-- STUDY TEXT follows --

Board school bubbles: action research and the new collaboration between architects and primary children

While some architecture departments at universities like Sheffield and North London have started to work more closely with schools, academic studio design work rarely addresses the needs and ambitions of the occupiers of their hypothetical schemes directly, as there are no real clients to interrogate and learn from.

This is despite a growing realization that the psychological reaction of individuals to their spatial surroundings has a primary influence on their perception and understanding of modern urban space. Whether a ‘situationist’ or a phenomenological approach is taken to increase contextual understanding and generate a design strategy, the problem is still one of assessing the reaction of an individual (whether designer or occupier) to their surroundings.52 In primary schools, pupils bring their own fantastical imaginings with them from elsewhere and overlay these on what exists. What has gone before and what is proposed then moves into a newly active realm where the interlopers attempt to impose their preconceptions.

The relative permanence of a school’s fabric is occupied by rapidly changing cohorts of pupils. Each pupil will have their own perception of the school environment and will attempt to engage with these relatively timeless edifices as a backdrop to their own fleeting fantasies.

There is an enormous gap here in the knowledge available to architects. It is clear that techniques are required allowing the political, psycho-geographical and phenomenological responses of occupiers to penetrate the studio teaching cycle and the architects’ design process. But in order to contribute to better school design, some way should also be found to understand the potential of spatial design to facilitate the exploration and creative expression of the pupils’ own imagination. As we have seen already, the work of the architecture workshop movement has provided some important first steps in enabling young people to express their own design ideas.

-- STUDY TEXT concluded --

TASK TO CARRY OUT: From the text above on architects and primary children, list all the types of occupiers' responses that techniques are required to bring into the studio teaching cycle and the architects' design process.

-- GIVEN RECORDS follows --

Zn 10.01 0.059 3.024
Ba 11.815 -9.068 3.07
Se 13.414 -6.064 3.057
Ba 11.807 -2.964 3.058
Se 13.354 0.039 3.052
O 9.968 -7.387 4.286
O 10.049 -1.319 4.358
O 9.908 1.551 4.462
O 10.094 -4.308 4.771
Zn 9.559 -9.109 5.596

Zn in place of one Se atom (Ag16Ba16O16Se15Zn9, charge +2), relaxed in r2SCAN:
72
Lattice="0 -12.1255 0 10.0795 -3.0314 -6.0628 10.0795 3.0314 6.0628" pbc="T T T"
O 10.147 -13.861 -4.765
O 10.057 -7.771 -4.751
O 10.045 -10.803 -4.358
O 10.065 -4.749 -4.332
Se 13.372 -12.189 -3.081
Ba 8.293 -9.088 -3.056
Ba 11.852 -9.09 -3.07
Zn 10.054 -6.102 -3.058
Se 13.355 -6.005 -3.079
Se 6.711 -12.117 -3.016
Zn 10.074 -12.054 -2.983
Se 6.779 -6.057 -3.023
Ba 8.319 -3.03 -3.015
Ba 11.775 -3.027 -2.951
O 10.073 -7.396 -1.721
O 10.056 -1.288 -1.719
Ag 15.101 -10.617 -1.559
Ag 5.07 -10.531 -1.61
Ag 15.104 -7.548 -1.561
Ag 5.093 -1.584 -1.611
Ag 5.014 -7.517 -1.525
Ag 5.027 -4.583 -1.515
O 10.075 -10.425 -1.359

-- GIVEN RECORDS concluded --

TASK SOLUTION: Political, psycho-geographical and phenomenological responses.